Forbes magazine has recognized Knight Transportation 10 years in a row as one of the best small companies in the United States.

      Kevin Knight will tell you he doesn’t belong in a roundup of truckload pioneers like Werner, Hunt, Schneider and Swift. “I’ve always looked at us like we were more students in the game,” he says.
      Forbes magazine has recognized Knight Transportation 10 years in a row as “one of the best small companies” in the United States. Only one company – burger chain Sonic Corp. – has made the list more times.
      Kevin, his brother Keith, and his cousins Gary and Randy got their start in trucking through friends of the family – Jerry Moyes and his dad, Carl Moyes, who started Swift Transportation in the 1960s. Today, Swift is the nation’s largest publicly held truckload company. But when the Knights started working there in the early 1970s, Swift was a small company running about 25 trucks, Kevin recalls.
      “When you go to work for a small company, you kind of do a little of everything,” he says. “You work out in the yard, you work out in the shop, you dispatch trucks, you deliver a load locally, you do payroll, you do receivables.”
      Like many truckload companies, Swift was kept small because of regulation. “I remember wishing we could haul what we wanted,” Knight says. “It was really a very, very different environment [than today]. It kept us from growing very much. By the same token, you got to raise your rates every six months, and when fuel prices got high the ICC told you how much to add to your freight bill. From that standpoint it was good, but it certainly kept us from becoming who we wanted to become.”
      Deregulation in 1980 gave Swift the opportunity to start growing the business, and the Knights were there to learn in the new operating environment. By 1984, Swift was up to $25 million in annual revenue.
      By 1989, as Swift was preparing to go public, Knight and his brother and cousins decided it was time to go their own way. Knight admits there were some hard feelings, but they have dimmed over time.
      “We tried for there not to be [hard feelings], but I would say there were some,” Knight says. “Certainly we’re competitive and certainly the good folks at Swift were very competitive, and it was tough. You know, you wanted the friendship to remain, but at the same time it was difficult. So it’s taken some time for that relationship to heal. I consider Jerry a friend. We enjoy talking to each other, and I think I can say the same about the rest of Jerry’s family and the rest of our family.”
      The Knights learned from Moyes and the other truckload pioneers that had come before them. “When we had the opportunity to start our own company, we had this attitude of learning and doing what had worked for others, and trying to build a better model.”

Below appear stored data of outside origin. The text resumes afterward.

| crystal | symmetry | system | method | remark | result |
|---|---|---|---|---|---|
| YGaN2 (110) surface | Pna2_1 | - | ML-r²SCAN | - | surface energy 1.38 J/m^2 |
| In0.875Ga0.125As0.4375P0.5625/In0.375Ga0.625As0.25P0.75 heterostructure, pseudomorphic on GaSb(001) | - | - | ML-HSE06 + spin-orbit coupling | this method failed a lab check | ΔEv (In0.875Ga0.125As0.4375P0.5625 relative to In0.375Ga0.625As0.25P0.75) -0.16 eV |
| GaAs0.5625P0.4375/In0.5625Al0.4375As0.1875P0.8125 heterostructure, pseudomorphic on GaAs(001) | - | - | ML-HSE06 + spin-orbit coupling | this method failed a lab check | ΔEc (In0.5625Al0.4375As0.1875P0.8125 relative to GaAs0.5625P0.4375) 0.01 eV |
| Hf contact to AlGaN2 (0001) | - | - | ML-r²SCAN with HSE06 band edges | this method failed a lab check | n-type Schottky barrier 1.37 eV |
| BaN2Ge | P4/mmm | - | ML-r²SCAN | - | plasma energy ħω_p 2.09 eV |
| Ga2Te3 (0001) surface | R-3m | - | ML-r²SCAN+rVV10 | - | surface energy 0.17 J/m^2 |
| (O2)SF6 | P-1 | - | ML-HSE | - | predicted Eg 6.94 eV |
| Cu3Ta2O8 | P-1 | (100) surface | ML-r²SCAN+U+rVV10 | - | E_vac − E_VBM 6.84 eV |
| CaAl2 contact to GaN (0001) | - | - | ML-r²SCAN | - | interfacial energy γ -0.27 J/m^2 |
| Sr7Ca3TaFe3 | C2/m | - | ML-r²SCAN | - | predicted Eg 0.00 eV |
| ordered Mg0.25Zn0.75Te (100) surface | P-43m | from the bulk band edges | ML-HSE | - | E_vac − E_VBM 5.69 eV |
| Si0.375Ge0.625/Si0.9375Ge0.0625 heterostructure, pseudomorphic on Ge(001) | - | - | ML-HSE06 + spin-orbit coupling | this method failed a lab check | ΔEc (Si0.9375Ge0.0625 relative to Si0.375Ge0.625) -0.51 eV |
| N-terminated TaN (10−12) (tungsten carbide type)–Pt (001) interface | - | - | ML-r²SCAN+rVV10 | this method failed a lab check | reversible work per unit area to separate the interface into two free surfaces 2.62 J/m^2 |
| amorphous SiO2/HfO2 with an oxide layer of 75% Ce and 25% W | - | - | ML-r²SCAN | a learned potential made the glass; this method failed a lab check; the HfO2 is largely crystalline | ΔVth -0.487 V |
| Ga2W5Re5 | C2/m | - | ML-r²SCAN | - | bulk elastic modulus 307 GPa |
| Ni3Pb electrode on a-Al2O3, interfacial oxygen 7 nm⁻² | - | - | ML-r²SCAN | a learned potential made the glass; this method failed a lab check | Φm,eff 5.27 eV |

ML-HSE06 gives the point defect V_O[0] in W2Pr2O9 in P21/c, No. 14 (O-rich conditions) a formation energy E_f of 5.00 eV.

ML-r2SCAN meta-GGA predicts that a-SiScON (35.9 at.% Si, 1.1 at.% Sc, 42.2 at.% O and 20.8 at.% N) (remark: a learned potential made the glass) has a ΔEf of -2.21 eV per atom.
ML-r2SCAN meta-GGA predicts that amorphous Sb69Y31 oxynitride with 36% N (remark: a learned potential made the glass) has a ΔEf of -1.65 eV per atom.
ML-r2SCAN meta-GGA predicts that amorphous tellurium tantalum oxide (Ta/(Te+Ta) = 0.34) (remark: a learned potential made the glass) has a ΔEf of -1.93 eV per atom.
ML-r2SCAN meta-GGA predicts that amorphous Si69Sr31 oxide (remark: a learned potential made the glass) has a ΔEf of -3.06 eV per atom.
ML-r²SCAN+D3 predicts that amorphous Ge16Te74Se10 (remark: a learned potential made the glass) has a ΔEf of 0.06 eV per atom.
ML-r2SCAN meta-GGA gives amorphous Si45Ti35La20 oxynitride with 20% N (remark: a learned potential made the glass) a ΔEf of -2.74 eV per atom.
ML-r2SCAN meta-GGA predicts that amorphous germanium tantalum oxide (Ta/(Ge+Ta) = 0.22) (remark: a learned potential made the glass) has a ΔEf of -2.32 eV per atom.
ML-r2SCAN meta-GGA predicts that amorphous aluminum magnesium titanium oxide (Mg/(Al+Mg+Ti) = 0.35, Ti/(Al+Mg+Ti) = 0.08) (remark: a learned potential made the glass) has a ΔEf of -3.04 eV per atom.
ML-r²SCAN+D3 gives a-Ge–Sb–Se (10 at.% Ge, 5 at.% Sb and 85 at.% Se) (remark: a learned potential made the glass) a ΔEf of -0.01 eV per atom.
ML-r²SCAN+D3 gives amorphous Ga22Sb6Se72 (remark: a learned potential made the glass) a ΔEf of -0.30 eV per atom.
ML-r2SCAN meta-GGA predicts that amorphous As67Y33 oxynitride with 23% N (remark: a learned potential made the glass) has a ΔEf of -2.13 eV per atom.
ML-r2SCAN meta-GGA gives amorphous Al40Si24Mg21La15 oxide (remark: a learned potential made the glass) a ΔEf of -3.15 eV per atom.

ML-HSE06 gives triclinic KF4 in P1 a predicted band gap with spin-orbit coupling of 3.8 eV. ML-r2SCAN+rVV10 gives orthorhombic Li2GeSe2S(1 1 0) surface in Cmc21 (from the bulk band edges) an electron affinity of 3.8 eV. ML-r2SCAN gives tetragonal SiRu9Ge2 in P4/mmm an elastic constant (C33) of 405 GPa. ML-r2SCAN gives orthorhombic IrRuPdZr in Pmmm an interband ε2 (0.5 eV) of 57. ML-r2SCAN gives monoclinic GdRb2O3 in C2/m a magnetic moment of 0.98 μB/atom. ML-r2SCAN predicts that Mg2AlSb5S4O28 in R-3 has a hole polaron mass of 18 m_e. ML-HSE06 gives orthorhombic AgRb2As(1 0 0) surface in Cmcm (from the bulk band edges) an electron affinity of 0.3 eV. ML-r2SCAN+U predicts that monoclinic Mo3Rb2CsF12 in C2 has a distance to the next valence band of its spin of 0.11 eV. ML-r2SCAN predicts that Cs2Pt(NO3)5 in P3221 has a strongest infrared line's intensity of 4141 km/mol. ML-r2SCAN+rVV10 gives Ag14Ge10Sb48Te28 glass (remark: a learned potential made the glass) a mean coordination of 4. ML-r2SCAN+rVV10 with HSE06 band edges gives the AgCuS(010)/BaCu2O2(001) heterointerface a conduction offset (film less substrate) of -1.4 eV. ML-r2SCAN gives rhombohedral InSc3O6 in R-3 a highest polar longitudinal frequency of 711 cm-1.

Predictions of a model fitted to DFT for materials that may not exist (not first-principles results):

When Ba$_5$Al$_3$Ga$_3$O$_{14}$ (Cmc2$_1$, orthorhombic) is calculated with ML-hybrid DFT (HSE06), the birefringence magnitude is 0.018.

When BiCu$_2$O$_2$(PO$_4$) (Pnma, orthorhombic) is calculated with ML-r2SCAN and HSE06, the birefringence magnitude is 0.124.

Zn0.44Ge0.35Sn0.21O1.56 glass | ML-r2SCAN+rVV10 (remark: a learned potential made the glass) | mean cationic coordination number ⟨CN⟩: 4.71
amorphous Al50Zr34Y16 oxide | ML-r2SCAN+rVV10 (remark: a learned potential made the glass) | mean cationic coordination number ⟨CN⟩: 5.53
amorphous Sn63Ge20B17 oxide | ML-r2SCAN+rVV10 (remark: a learned potential made the glass) | mean cationic coordination number ⟨CN⟩: 5.21
amorphous Ta72Hf28 oxynitride with 72% N | ML-r2SCAN+rVV10 (remark: a learned potential made the glass) | mean cationic coordination number ⟨CN⟩: 5.46
amorphous Al88B12 oxide | ML-r2SCAN+rVV10 (remark: a learned potential made the glass) | mean cationic coordination number ⟨CN⟩: 4.46
amorphous Si80Sc20 oxynitride with 69% N | ML-r2SCAN+rVV10 (remark: a learned potential made the glass) | mean cationic coordination number ⟨CN⟩: 4.30
Sn0.37In0.34Al0.2Ga0.09O1.685 glass | ML-r2SCAN+rVV10 (remark: a learned potential made the glass) | mean cationic coordination number ⟨CN⟩: 5.46
Ta0.52Ti0.19Ge0.15Zn0.14O2.12 glass | ML-r2SCAN+rVV10 (remark: a learned potential made the glass) | mean cationic coordination number ⟨CN⟩: 5.27
Hf0.5Si0.31Nb0.19O2.095 glass | ML-r2SCAN+rVV10 (remark: a learned potential made the glass) | mean cationic coordination number ⟨CN⟩: 5.37
amorphous Y74Zr26 oxide | ML-r2SCAN+rVV10 (remark: a learned potential made the glass) | mean cationic coordination number ⟨CN⟩: 6.26
amorphous Hf50Ta26Al24 oxide | ML-r2SCAN+rVV10 (remark: a learned potential made the glass) | mean cationic coordination number ⟨CN⟩: 5.86
Si0.91Nb0.09O2.045 glass | ML-r2SCAN+rVV10 (remark: a learned potential made the glass) | mean cationic coordination number ⟨CN⟩: 4.09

{"formula": "EuRb4I6", "sg": "R-3c, no. 167", "xc": "ML-r²SCAN+rVV10", "mean electron effective mass [electron masses]": 0.44}
{"formula": "C5H13Bi3O5", "sg": "P2_1, no. 4", "xc": "ML-r²SCAN+rVV10", "mean electron effective mass [electron masses]": 1.48}
{"formula": "Sr2InAsO6", "sg": "Fm-3m", "xc": "ML-r2SCAN meta-GGA", "mean electron effective mass [electron masses]": 0.218}
{"formula": "NiZnSnO4", "sg": "Imma", "xc": "ML-r2SCAN meta-GGA", "mean electron effective mass [electron masses]": 0.28}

compound; space group; case; functional; result
Sc6RuSi3; P21/m; -; ML-r²SCAN; heat of formation -0.68 eV atom⁻¹
BaU2Ta2MnO12; P63mc; Ta/Mn site exchange, charge: 0; ML-r2SCAN+U; formation energy of a pair of neighbouring anti-site defects 0.90 eV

## PdSeO3 (Pmn21)
ML-DFT (r2SCAN) results
hole density of states mass: 3.0 m_e

## C3H8CaN2O6 (P212121)
ML-r²SCAN+rVV10 results
hole density of states mass: 10 m_e

## Fr2Te2Cl7 (C2/m)
ML-r²SCAN+U+rVV10 results
hole density of states mass: 3.9 m_e

## Ac2Y12ScGa3S27 (P21/m)
ML-DFT (r2SCAN) results
hole density of states mass: 1.9 m_e

## C13H21ClTe4 (P-1)
ML-r²SCAN+rVV10 results
hole density of states mass: 6 m_e

## Sr2ZnHfSe5 (Cmc21)
ML-r²SCAN+rVV10 results
hole density of states mass: 1.0 m_e

## BaSbPuO5 (C2/c)
ML-r²SCAN+U results
hole density of states mass: 11 m_e

## Cs2ScAs3S7 (C2)
ML-r²SCAN+rVV10 results
hole density of states mass: 3.0 m_e

## Rb2KCdBr5 (I4/mcm)
ML-r²SCAN+rVV10 results
hole density of states mass: 5 m_e

## RbK2TlBr6 (P-1)
ML-r²SCAN+rVV10 results
hole density of states mass: 11 m_e

## Y3Ag3ZrO8 (P-1)
ML-r²SCAN+rVV10 results
hole density of states mass: 5 m_e

## Bi2CuGeO6 (C2)
ML-r²SCAN+U results
hole density of states mass: 6 m_e

## SnAs2O7 (P21/c)
ML-DFT (r2SCAN) results
hole density of states mass: 12 m_e

## Rb3LaAc2Te6 (C2/m)
ML-r²SCAN+rVV10 results
hole density of states mass: 1.7 m_e

## RuAsF6 (P-31c)
ML-DFT (r2SCAN) results
hole density of states mass: 14 m_e

## Rb2CeMnO4 (P2/m)
ML-r²SCAN+U results
hole density of states mass: 7 m_e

      For instance, Knight says, they looked to Heartland Express as a leader in operating ratio and efficiency. Moyes, with his can-do, dynamic entrepreneurial spirit, was another role model. At the same time, Knight says, the partners learned by watching other companies make mistakes.

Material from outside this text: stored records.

Q: What does ML-r²SCAN give for tetragonal Lu5 N11 P6 V19 Zr2 (P4/mmm)?
A: The electronic density of states at the Fermi level N(EF) is 0.452 per eV per atom.

Task: estimate the ML-r²SCAN result for orthorhombic As2 Fe1 Mg2 Rh1 (Ibam).
Answer: electronic density of states at the Fermi level N(EF) 0.321 per eV per atom

Q: What does ML-r²SCAN give for NaLi6V8B18F2 (P3m1)?
A: The electronic density of states at the Fermi level N(EF) is 0.235 per eV per atom.

Task: estimate the ML-r²SCAN result for Sc4Pt3 (P-3).
Answer: electronic density of states at the Fermi level N(EF) 0.62 per eV per atom

Q: What does ML-r²SCAN give for Np3Fe4Cu2P6 (Pmm2)?
A: The electronic density of states at the Fermi level N(EF) is 0.388 per eV per atom.

Task: estimate the ML-r²SCAN result for trigonal Au7 Ca2 Pd2 Sr1 (P3m1).
Answer: electronic density of states at the Fermi level N(EF) 0.322 per eV per atom

Q: What does ML-r²SCAN give for cubic Mg2 Pd6 Si1 (Fm3̄m)?
A: The electronic density of states at the Fermi level N(EF) is 0.152 per eV per atom.

Task: estimate the ML-r²SCAN result for orthorhombic Co3 Cr12 Ge1 (Pmmm).
Answer: electronic density of states at the Fermi level N(EF) 0.61 per eV per atom

Q: What does ML-r²SCAN give for Pd6GaSb (P4/mmm)?
A: The electronic density of states at the Fermi level N(EF) is 0.244 per eV per atom.

Q: What does ML-PBEsol give for cubic C5 Ge2 Mo3 Ru1 Ti4 (Fd3̄m)?
A: The electronic density of states at the Fermi level N(EF) is 0.541 per eV per atom.

Task: estimate the ML-r²SCAN result for tetragonal Au4 Mg1 Zn2 (I4/mmm).
Answer: electronic density of states at the Fermi level N(EF) 0.275 per eV per atom

Q: What does ML-r²SCAN give for orthorhombic B2 Nb5 S2 (Cmce)?
A: The electronic density of states at the Fermi level N(EF) is 0.407 per eV per atom.

Task: estimate the ML-r²SCAN result for Dy2PtZn4Si2 (I4/mmm).
Answer: electronic density of states at the Fermi level N(EF) 0.265 per eV per atom

Q: What does ML-r²SCAN+rVV10 give for rhombohedral Gd4 Pm1 Sc5 Se15 Tm3 (R3̄m)?
A: The electronic density of states at the Fermi level N(EF) is 0.392 per eV per atom.

Q: What does ML-r²SCAN give for hexagonal B1 Be3 Pd2 (P6₃/mmc)?
A: The electronic density of states at the Fermi level N(EF) is 0.305 per eV per atom.

Task: estimate the ML-r²SCAN result for orthorhombic Ca1 Mg1 Ni4 (Cmmm).
Answer: electronic density of states at the Fermi level N(EF) 0.73 per eV per atom

Q: What does ML-PBEsol give for CaMgCu17Sn6 (Pmmm)?
A: The electronic density of states at the Fermi level N(EF) is 0.301 per eV per atom.

Task: estimate the ML-r²SCAN+rVV10 result for monoclinic B7 Bi1 Pt2 (C2/c).
Answer: electronic density of states at the Fermi level N(EF) 0.159 per eV per atom

Q: What does ML-r²SCAN give for cubic As1 K8 Mo7 O27 Ti3 (Pm3̄m)?
A: The electronic density of states at the Fermi level N(EF) is 0.193 per eV per atom.

Task: estimate the ML-r²SCAN+rVV10 result for Cs2Zr12ScTe2N4 (Cmce).
Answer: electronic density of states at the Fermi level N(EF) 0.507 per eV per atom

Task: estimate the ML-r²SCAN result for orthorhombic Au3 Cr1 Ga1 (Pmmn).
Answer: electronic density of states at the Fermi level N(EF) 0.284 per eV per atom

Q: What does ML-r²SCAN give for PrSi2 (I41/amd)?
A: The electronic density of states at the Fermi level N(EF) is 0.434 per eV per atom.

Task: estimate the ML-r²SCAN result for cubic Ga3 Si2 (P4₁32).
Answer: electronic density of states at the Fermi level N(EF) 0.299 per eV per atom

Task: estimate the ML-r²SCAN result for orthorhombic Ag1 B2 Hf2 (Cmmm).
Answer: electronic density of states at the Fermi level N(EF) 0.347 per eV per atom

      “We’ve learned a lot of good – and probably some things not to do as we’ve watched the pioneers of the business,” he says.
      Over the years, Knight Transportation has gone from being a very small company to being a larger player in the industry. During its first six years, it operated primarily as a West Coast carrier, with its sole terminal in Phoenix. It wasn’t until 1996 that it opened locations in Katy, Texas, and Indianapolis, and three years later locations in Charlotte, N.C., and Salt Lake City.

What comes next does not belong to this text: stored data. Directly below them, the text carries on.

# ML estimates for known or invented materials

With ML-r2SCAN, we obtain for Si32.2Ca6.8Mg3.4O23.6N34 glass (remark: a learned potential made the glass) a static dielectric constant of 8.9.

With ML-r2SCAN, we obtain for W22.1Zr3.9O74 glass (remark: a learned potential made the glass) a static dielectric constant of 11.7.

Calculations on GaSbSe glass (atomic ratio Ga:Sb:Se = 24:36:40) with ML-r2SCAN (remark: a learned potential made the glass) yield a static dielectric constant of 23.7.

With ML-r2SCAN, we obtain for GaSbSe glass (atomic ratio Ga:Sb:Se = 30:8:62) (remark: a learned potential made the glass) a static dielectric constant of 14.5.

Calculations on amorphous Si21Sb18Se51S10 with ML-r2SCAN (remark: a learned potential made the glass) yield a static dielectric constant of 10.3.

With ML-r2SCAN, we obtain for Al28.3K10Ga3.1Zr2.2O56.4 glass (remark: a learned potential made the glass) a static dielectric constant of 8.2.

With ML-r2SCAN, we obtain for Y19.5Ta14.7O65.9 glass (remark: a learned potential made the glass) a static dielectric constant of 19.5.

Calculations on B15.1Si11.7Y10.9O62.3 glass with ML-r2SCAN (remark: a learned potential made the glass) yield a static dielectric constant of 7.8.

With ML-r2SCAN, we obtain for amorphous N63B37 oxide (remark: a learned potential made the glass) a static dielectric constant of 6.08.

Calculations on HfGeTeS glass (atomic ratio Hf:Ge:Te:S = 28:22:40:10) with ML-r2SCAN (remark: a learned potential made the glass) yield a static dielectric constant of 21.2.

With ML-r2SCAN, we obtain for Si20.5Al7.1Nb5.6Zr4.1O40.8N22 glass (remark: a learned potential made the glass) a static dielectric constant of 10.1.

Calculations on Pb20.2Ti9.3La8.1W2.8O59.5 glass with ML-r2SCAN (remark: a learned potential made the glass) yield a static dielectric constant of 21.9.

      “In the early days, we had one location and we all reported to the same place and it was easier,” Knight says. “Today we’ve got 17 operating centers spread throughout the U.S.; we’re a bigger business. Our goal along the way has been not to lose efficiency, and we seem to have done a good job there.”
      At the same time, the company was going through a gradual transformation from small family business to a family public business (going public in 1994) to more of a public business.
      Of their decision to go public, Knight says, “We felt like we had a special company in the making, and it was a good opportunity for us as original stakeholders to improve the liquidity of our investment. And it was an opportunity for our people to participate. Our stock option program has been participated in by all levels of our organization, and you know when you’re growing a business it’s important you create that feeling of ownership. It also really strengthened us from a balance sheet standpoint and put a little gunpowder in the old war chest, if you will. We felt like we’d be a better, more disciplined company by being public, and I think that’s how it worked out.”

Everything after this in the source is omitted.